I doubt that I have any German heritage, though my mother does hail from a former Danish colony.

Just show me the formatted table post and not the username and I could've guessed it was you.

This website's Markdown implementation does not support the fancy hyphens-and-pipes table syntax that Reddit's implementation supports, so users are forced to type the table HTML manually—and that's a good thing™. More people should learn (X)HTML. Typing HTML in a plaintext editor often is more relaxing than typing in a WYSIWYG text editor.

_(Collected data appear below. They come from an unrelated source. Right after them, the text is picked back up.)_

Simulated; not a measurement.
{"formula": "CoNi4Ir2", "space_group": "C2/m", "property": "orbital make-up of the electronic states", "method": {"name": "r²SCAN, with Löwdin's projections of the states", "program": "our DFT code", "known_error": "In our tests on 61 crystals, our DFT code and VASP agreed within 0.05 eV on a centre and 1 point on a share nine times in ten, but another choice of orbitals often changes a share by 10 to 60% of itself, and typically moves a centre by 0.1 eV, or by 0.3 for an early metal's d and 0.7 for a metal's p."}, "notes": ["Our DFT code projects the states on free atoms' orbitals, made orthogonal by Löwdin's method, and our own script averages over energy, so counts and shares are approximate.", "A shell's centre is the mean energy of the middle 80% of its filled states, over all its element's atoms, and its marks are the means around their 10% and 90% points. Its count includes its share of the bonds, so a formally empty shell has one too.", "Energies are from the Fermi level, and states are counted down to −12 eV. A shell may have gaps between its marks, so its centre is a mean and needn't be a level. Weight in a distant band can pull a mark far out, and the centre too.", "Densities of states are of both spins, and are converged to about 5%, except beside narrow peaks and in dips. Those at the Fermi level are averaged over about 0.1 eV, so beside a steep edge they take in its tail.", "The rest of the states lies in shells that aren't named, such as most elements' outer s, or in no orbital, as between the atoms. Most metals' empty p shells aren't projected on, so their neighbours' counts and shares take in part of that weight.", "These states are calculated without spin–orbit coupling, which would split Ir 5d.", "The remaining notes are on the crystal's structure and ground state.", "r²SCAN puts the magnetic metals Cr, Fe and Co too low in energy beside many of their compounds, so one that has been made can seem unstable, most of all where that element is among its competing phases.", "r²SCAN can give a metal moments that are too large, or that the real one lacks, and can choose the wrong order."], "values": {"filled_shells": {"Co 3d": {"electrons_per_atom": 7.6, "centre_eV": -2.97, "lower_mark_eV": -5.4, "upper_mark_eV": -0.7}, "Ni 3d": {"electrons_per_atom": 8.8, "centre_eV": -2.24, "lower_mark_eV": -4.4, "upper_mark_eV": -0.7}, "Ir 5d": {"electrons_per_atom": 8.0, "centre_eV": -3.6, "lower_mark_eV": -5.9, "upper_mark_eV": -0.7}}, "states_at_the_fermi_level_per_eV_per_atom": 0.87, "mean_states_per_eV_per_atom_in_ranges_from_the_fermi_level": {"−1.5 to 0 eV": 1.57, "−0.3 to 0 eV": 1.08, "0 to 0.3 eV": 0.83, "0 to 1.5 eV": 0.83}, "shares_at_the_fermi_level_percent": {"Ni 3d": 56, "Ir 5d": 26, "Co 3d": 11, "the rest": 7}, "states_at_the_fermi_level_per_eV_per_atom_of_its_element": {"Co 3d": 0.68, "Ni 3d": 0.86, "Ir 5d": 0.78}}, "structure": {"cell": {"a": 8.005, "b": 3.657, "c": 5.73, "beta": 98.87}, "sites": [["Co", "2a", 0, 0, 0], ["Ni", "4i", 0.141, 0, 0.43], ["Ni", "4i", 0.4306, 0, 0.2927], ["Ir", "4i", 0.2858, 0, 0.8476]], "relaxed_in": "r²SCAN", "starting_structure": "a calculated one from the Alexandria database"}, "ground_state": {"method": "r²SCAN", "program": "our DFT code", "energy_above_hull_meV_per_atom": 33, "magnetic_order": "ferromagnetic"}, "notes_on_the_results": {"notes": ["Within 1.5 eV of the Fermi level the density of states, per eV and atom and averaged over about 0.1 eV, is highest (2.28) at the lower end of that range. Within 1.5 eV of the Fermi level it is lowest (0.37) at the upper end of that range."]}, "run_times": {"this_property": ["Our DFT code, r²SCAN single point with density of states (7 atoms, 847 k-points, 4,800-point k-mesh for the density of states, spin-polarised): 1.8 min on 16 vCPUs (AMD EPYC)."]}}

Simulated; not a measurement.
{"formula": "La6MoO12", "space_group": "R-3", "property": "orbital make-up of the electronic states", "method": {"name": "r²SCAN, with Löwdin's projections of the states", "program": "our DFT code", "known_error": "In our tests on 61 crystals, our DFT code and VASP agreed within 0.05 eV on a centre and 1 point on a share nine times in ten, but another choice of orbitals often changes a share by 10 to 60% of itself, and typically moves a centre by 0.1 eV, or by 0.3 for an early metal's d and 0.7 for a metal's p."}, "notes": ["Our DFT code projects the states on free atoms' orbitals, made orthogonal by Löwdin's method, and our own script averages over energy, so counts and shares are approximate.", "A shell's centre is the mean energy of the middle 80% of its filled states, over all its element's atoms, and its marks are the means around their 10% and 90% points. Its count includes its share of the bonds, so a formally empty shell has one too.", "What a shell has below the lowest energy that is counted, as in the 2s bands of N, O and F, is left out, so its count can be short.", "Energies are from the valence-band top, and states are counted down to −12 eV. A shell may have gaps between its marks, so its centre is a mean and needn't be a level. Weight in a distant band can pull a mark far out, and the centre too.", "The shares of the highest filled and the lowest empty state are means over any states that are degenerate with them. Those within 0.3 eV can differ, since a flatter band nearby can outweigh that state.", "The rest of the states lies in shells that aren't named, such as most elements' outer s, or in no orbital, as between the atoms. Most metals' empty p shells aren't projected on, so their neighbours' counts and shares take in part of that weight.", "The d shell of La is wide enough to take in part of the neighbours' states, so its weight in the filled states can be too high.", "The f shell of La is empty in the free atom, so its count is mixed in from other states, and its weight in the filled states depends much on the projection.", "The remaining notes are on the crystal's structure and ground state.", "The gap in r²SCAN is typically 20 to 30% too narrow, by our tests."], "values": {"filled_shells": {"La 5d": {"electrons_per_atom": 1.1, "centre_eV": -1.83, "lower_mark_eV": -3.2, "upper_mark_eV": -0.7}, "La 4f": {"electrons_per_atom": 0.2, "centre_eV": -0.88, "lower_mark_eV": -2.3, "upper_mark_eV": -0.1}, "Mo 4d": {"electrons_per_atom": 3.3, "centre_eV": -3.91, "lower_mark_eV": -4.3, "upper_mark_eV": -3.2}, "O 2p": {"electrons_per_atom": 4.8, "centre_eV": -1.43, "lower_mark_eV": -3.4, "upper_mark_eV": -0.3}}, "shares_within_0.3_eV_of_the_valence_band_top_percent": {"O 2p": 87, "La 4f": 5, "La 5d": 3, "the rest": 5}, "shares_within_0.3_eV_of_the_conduction_band_bottom_percent": {"Mo 4d": 59, "O 2p": 28, "La 5d": 6, "La 4f": 2, "the rest": 5}, "shares_of_the_highest_filled_state_percent": {"O 2p": 87, "La 4f": 6, "La 5d": 2, "the rest": 5}, "shares_of_the_lowest_empty_state_percent": {"Mo 4d": 61, "O 2p": 26, "La 5d": 6, "La 4f": 2, "the rest": 6}}, "structure": {"cell": {"a": 10.295, "c": 9.936}, "sites": [["La", "18f", 0.0481, 0.2565, 0.6487], ["Mo", "3a", 0, 0, 0], ["O", "18f", 0.0374, 0.2276, 0.4045], ["O", "18f", 0.0404, 0.1754, 0.8939]], "relaxed_in": "r²SCAN", "starting_structure": "a calculated one from the Alexandria database"}, "ground_state": {"method": "r²SCAN", "program": "our DFT code", "energy_above_hull_meV_per_atom": 8, "magnetic_order": "none"}, "run_times": {"this_property": ["Our DFT code, r²SCAN single point with density of states (19 atoms, 4×4×4 k-mesh, 9×9×9 k-mesh for the density of states): 30 s on 16 vCPUs (AMD EPYC)."]}}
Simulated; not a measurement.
{"formula": "Ca6In2N", "space_group": "Fm-3m", "property": "electric field gradients and quadrupole couplings", "method": {"name": "r²SCAN", "program": "dft", "known_error": "In our tests on 74 crystals, none a known magnet or with a U, 83 quadrupole couplings lay typically 10% from the measured ones, but small ones can be far off, and in four salts with nearly degenerate d orbitals Fe's Mössbauer splittings were mostly 1.6 to 3 times too large."}, "notes": ["The gradients are for atoms at rest. Vzz is the tensor's principal value of largest size. A coupling is the size of eQVzz/h, for the isotope's tabulated quadrupole moment Q (Stone, IAEA, INDC(NDS)-0833, 2021).", "Spin–orbit coupling is left out, which can move the gradients at and beside In. In our tests it moved some heavy elements' by next to nothing, and Bi's in Bi₂Se₃ by over half.", "The gradients are those of the magnetic state, whose order, uneven filling of the orbitals or slight distortion can give a site a gradient or an asymmetry that the structure's symmetry forbids. Where it makes a site's atoms differ, the largest is given. An NQR line leaves out the hyperfine field of that order, which would split it.", "The remaining notes are on the crystal's structure and ground state.", "r²SCAN can give a metal moments that are too large, or that the real one lacks, and can choose the wrong order."], "caution": "The crystal's structure or ground state is in some doubt; see the notes after the results.", "values": {"sites": {"Ca": {"Vzz_1e21_V_per_m2": -2.95, "asymmetry": 0.0, "Vzz_axis": "along ⟨100⟩ (towards a neighbouring N)", "isotope": "43Ca", "quadrupole_coupling_size_MHz": 2.91, "highest_NQR_line_MHz": 0.624}, "In": {"Vzz_1e21_V_per_m2": 0.0}, "N": {"Vzz_1e21_V_per_m2": 0.0}}}, "structure": {"cell": {"a": 10.037}, "sites": [["Ca", "24e", 0.2372, 0, 0], ["In", "8c", 0.25, 0.25, 0.25], ["N", "4a", 0, 0, 0]], "relaxed_in": "r²SCAN", "starting_structure": "a calculated one from the Alexandria database"}, "ground_state": {"method": "r²SCAN", "program": "dft", "energy_above_hull_meV_per_atom": 0, "magnetic_order": "ferromagnetic", "kind_of_order_is_decided_in_this_method": false}, "notes_on_the_results": {"notes": ["Among the atoms of Ca, Vzz lies along 3 different directions.", "The remaining notes are on the crystal's structure and ground state.", "The magnetic order is undecided, since a rougher run with opposed spins, which are slight within the atomic spheres, ended near or below parallel spins and wasn't followed up."]}, "run_times": {"this_property": ["r²SCAN single point with electric field gradients, 2 runs (9 atoms, spin-polarised): 22 s (9×9×9 k-mesh) and 48 s (12×12×12 k-mesh) on 16 vCPUs (AMD EPYC)."]}}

  • You don't have to mess with Character Map or AutoCorrect in order to type en and em dashes, subtraction, multiplication, and division symbols, directional quotation marks, etc.; and you don't have to guess at what specific character a horizontal line is when you see it long after you typed it. Instead, you can just type a character reference (picked from a default list in HTML or a fully custom list in XHTML)—& ndash; & mdash;, & minus;, & times;, & div;, & ldquo;, & rdquo;, etc. (without the spaces)—and it will remain perfectly legible in the plaintext forever.

  • You don't have to mess with invisible section divisions and style changes, constantly having to guess whether Word has actually done what you wanted it to do. Sections are clearly visible elements, and styles are clearly visible classes. Nothing is ambiguous.

  • I think there was recently a discussion here regarding how learning a second language enables a person to better understand his first language. Likewise, learning HTML enables a person to better understand what Microsoft Word is trying to do behind the scenes while you clumsily interact with its interface.